Hi All,
I'm packaging Lazarus, a program written in freepascal (fpc). (https://bugzilla.redhat.com/show_bug.cgi?id=187243)
The libraries of freepascal and Lazarus come with a license they call 'modified LGPL'.
In fact it's just LGPL but since freepascal can't link dynamically like for example gcc does, the 'exception' of the LGPLG to the GPL that you may link dynamical to it, become useless in the case of freepascal.
So this 'Modified LGPL' has the addition to the LGPL that you may link statically.
This license isn't in the official list of allowed licenses although in fact it's the LGPL with exception #3 of the FLTK license. (http://www.fltk.org/COPYING.php)
Code written under the 'modified LGPL' can be freely used in LGPL projects, but it doesn't work the other way around. In practice this is never a problem, since almost all LGPL-code written for the freepascal compiler uses this 'modified LGPL' license, since the LGPL itself is rather useless in this case.
So far my IANAL explanation of the issue. This is what the official license text was in the past:
"The source code of the Free Pascal Runtime Libraries and packages are distributed under the Library GNU General Public License (see the file COPYING) with the following modification:
- object files and libraries linked into an application may be distributed without source code."
This is how the developers stated it, but soon some people came up with all sort of problems.
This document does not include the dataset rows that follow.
Simulation summary

## Ti4Cu2O [Fd-3m], Cd substituting for Ti (6-fold site), 1 in 16
r2SCAN meta-GGA results
lattice constant a: 11.43 Å
mean distance from the doped site to its 6 nearest neighbours: 2.527 Å
change in volume per atom: 1.070 %

## D024 TiPd3 [P63/mmc], Gd substituting for Ti (site 2 of 2), 1 in 12
DFT (PBEsol) results
lattice constant a: 5.498 Å
lattice constant c: 8.954 Å
mean distance from the doped site to its 12 nearest neighbours: 2.825 Å
change in volume per atom: 1.317 %

## NbVO5 [Pmn21]
r2SCAN meta-GGA results
lattice constant a: 3.699 Å
lattice constant b: 4.029 Å
lattice constant c: 12.32 Å

## Ge2SiC [Pm], P_Si (next to 3 C), 1 in 6
r2SCAN meta-GGA results
lattice constant a: 6.190 Å
lattice constant b: 3.613 Å
lattice constant c: 8.599 Å
mean distance from the doped site to its 3 nearest neighbours: 2.059 Å
change in volume per atom: 0.377 %

## ScCuOS [R-3m], Se_O, 1 in 8
r2SCAN meta-GGA results
lattice constant a: 3.828 Å
lattice constant c: 28.92 Å
mean distance from the doped site to its 4 nearest neighbours: 2.562 Å
change in volume per atom: 6.928 %

## In2AlF6 [C2/m]
r2SCAN meta-GGA results
lattice constant a: 7.868 Å
lattice constant b: 7.183 Å
lattice constant c: 4.757 Å
density: 4.964 g/cm³
mean distance to the nearest neighbour: 1.872 Å
mean distance from Al to its 6 nearest neighbours: 1.803 Å

## A15 V3Au, As_V, 1 in 24
r2SCAN meta-GGA results
lattice constant a: 4.850 Å
mean distance from the doped site to its 14 nearest neighbours: 2.851 Å
change in volume per atom: 0.622 %

## Ba2TiSnS6 [P4mm]
r2SCAN meta-GGA results
lattice constant a: 4.748 Å
lattice constant c: 5.724 Å
density: 4.076 g/cm³
mean distance to the nearest neighbour: 2.522 Å
mean distance from Ti to its 6 nearest neighbours: 2.571 Å
mean distance from Sn to its 6 nearest neighbours: 2.636 Å

## ordered Mg0.75Zn0.25Pt [C2/m], In_Zn, 1 in 4
r2SCAN meta-GGA results
lattice constant a: 5.867 Å
lattice constant b: 5.864 Å
lattice constant c: 7.709 Å
mean distance from the doped site to its 12 nearest neighbours: 2.835 Å
change in volume per atom: 1.630 %

## K2NbRuO6 [Fm-3m]
r2SCAN meta-GGA results
lattice constant a: 7.861 Å

## Ga3Al3N4As2 [P3m1]
r2SCAN meta-GGA results
lattice constant a: 3.400 Å
lattice constant c: 17.09 Å

## zinc-blende gallium mononitride [F-43m], Ir_Ga, 1 in 16
r2SCAN meta-GGA results
lattice constant a: 4.517 Å
mean distance from the doped site to its 4 nearest neighbours: 2.062 Å
change in volume per atom: 1.298 %

## Sc2Pd3Al [P-3m1], Cd substituting for Al, 1 in 8
r2SCAN meta-GGA results
lattice constant a: 4.558 Å
lattice constant c: 11.14 Å
mean distance from the doped site to its 8 nearest neighbours: 2.891 Å
change in volume per atom: 0.629 %

## titanium(IV) oxide(B), Zr_Ti (6-fold site), 1 in 12
DFT (PBEsol) results
lattice constant a: 12.25 Å
lattice constant b: 3.749 Å
lattice constant c: 6.578 Å
mean distance from the doped site to its 6 nearest neighbours: 2.072 Å
change in volume per atom: 1.972 %

## ordered GaP0.25As0.75 [P-4m2], S_P, 1 in 4
r2SCAN meta-GGA results
lattice constant a: 3.997 Å
lattice constant c: 11.17 Å
mean distance from the doped site to its 4 nearest neighbours: 2.464 Å
change in volume per atom: 0.980 %

## WZrSe3Te [P-3m1], In_Zr, 16.7% In
r²SCAN+rVV10 results
lattice constant a: 3.555 Å
lattice constant c: 26.68 Å
mean distance from the doped site to its 6 nearest neighbours: 2.757 Å
change in volume per atom: -0.264 %

## Mo3VSe8 [Pmm2], S_Se (site 2 of 4), 3.12% S
r²SCAN+D3(BJ) results
lattice constant a: 3.300 Å
lattice constant b: 12.80 Å
lattice constant c: 5.728 Å
mean distance from the doped site to its 3 nearest neighbours: 2.376 Å
change in volume per atom: -0.410 %

## LiCdInTe2Se [P1]
HSE06 hybrid DFT results
lattice constant a: 14.73 Å
lattice constant b: 4.490 Å
lattice constant c: 6.323 Å
density: 4.999 g/cm³
mean distance to the nearest neighbour: 2.649 Å
mean distance from Se to its 4 nearest neighbours: 2.569 Å

## MnPd2Ga [P4/mmm], Zn_Pd, 1 in 16
DFT (PBEsol) results
lattice constant a: 3.954 Å
lattice constant c: 3.622 Å
mean distance from the doped site to its 12 nearest neighbours: 2.711 Å
change in volume per atom: -0.370 %

## Ca3YAu4 [Im-3m]
r2SCAN meta-GGA results
lattice constant a: 7.182 Å

## InSb2Te4 [C2/m]
rev-vdW-DF2 results
lattice constant a: 7.577 Å
lattice constant b: 4.347 Å
lattice constant c: 13.73 Å
density: 6.482 g/cm³
mean distance to the nearest neighbour: 3.070 Å
mean distance from Te to its 3 nearest neighbours: 3.079 Å

## Cu4Sn3Bi [Pmm2], Sb_Bi, 1 in 4
r2SCAN meta-GGA results
lattice constant a: 4.191 Å
lattice constant b: 5.047 Å
lattice constant c: 7.266 Å
mean distance from the doped site to its 6 nearest neighbours: 2.690 Å
change in volume per atom: -0.698 %

## CuH3NCl [I213]
r2SCAN meta-GGA results
lattice constant a: 8.363 Å
measured: a = 8.414 Å (146 K, diffraction)

## Rb2NiSb2 [Cmcm]
r2SCAN meta-GGA results
lattice constant a: 7.476 Å
lattice constant b: 14.37 Å
lattice constant c: 6.396 Å
density: 4.573 g/cm³
mean distance to the nearest neighbour: 2.921 Å
shortest distance between two atoms: 2.528 Å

Eventually the text became like this: (Lazarus)
"These files are distributed under the Library GNU General Public License (see the file COPYING.LGPL) with the following modification:
As a special exception, the copyright holders of this library give you permission to link this library with independent modules to produce an executable, regardless of the license terms of these independent modules, and to copy and distribute the resulting executable under terms of your choice, provided that you also meet, for each linked independent module, the terms and conditions of the license of that module. An independent module is a module which is not derived from or based on this library. If you modify this library, you may extend this exception to your version of the library, but you are not obligated to do so. If you do not wish to do so, delete this exception statement from your version."
Question is now if this 'modified LGPL' license can be added to the list of licenses allowed in Fedora.
Regards,
Joost van der Sluis.
On Fri, 2008-02-01 at 11:10 +0100, Joost van der Sluis wrote:
Eventually the text became like this: (Lazarus)
"These files are distributed under the Library GNU General Public License (see the file COPYING.LGPL) with the following modification:
As a special exception, the copyright holders of this library give you permission to link this library with independent modules to produce an executable, regardless of the license terms of these independent modules, and to copy and distribute the resulting executable under terms of your choice, provided that you also meet, for each linked independent module, the terms and conditions of the license of that module. An independent module is a module which is not derived from or based on this library. If you modify this library, you may extend this exception to your version of the library, but you are not obligated to do so. If you do not wish to do so, delete this exception statement from your version."
This is known as the GNU Classpath exception. It is ok for Fedora, although, I usually only see it with the GPL as opposed to the LGPL, since the LGPL has additional relinking requirements that aren't directly superceded by this exception.
Use: # GNU Classpath style exception, see LICENSE License: LGPLv2+ with exceptions
(with the correct LGPL base versioning and correct file to LICENSE text, of course).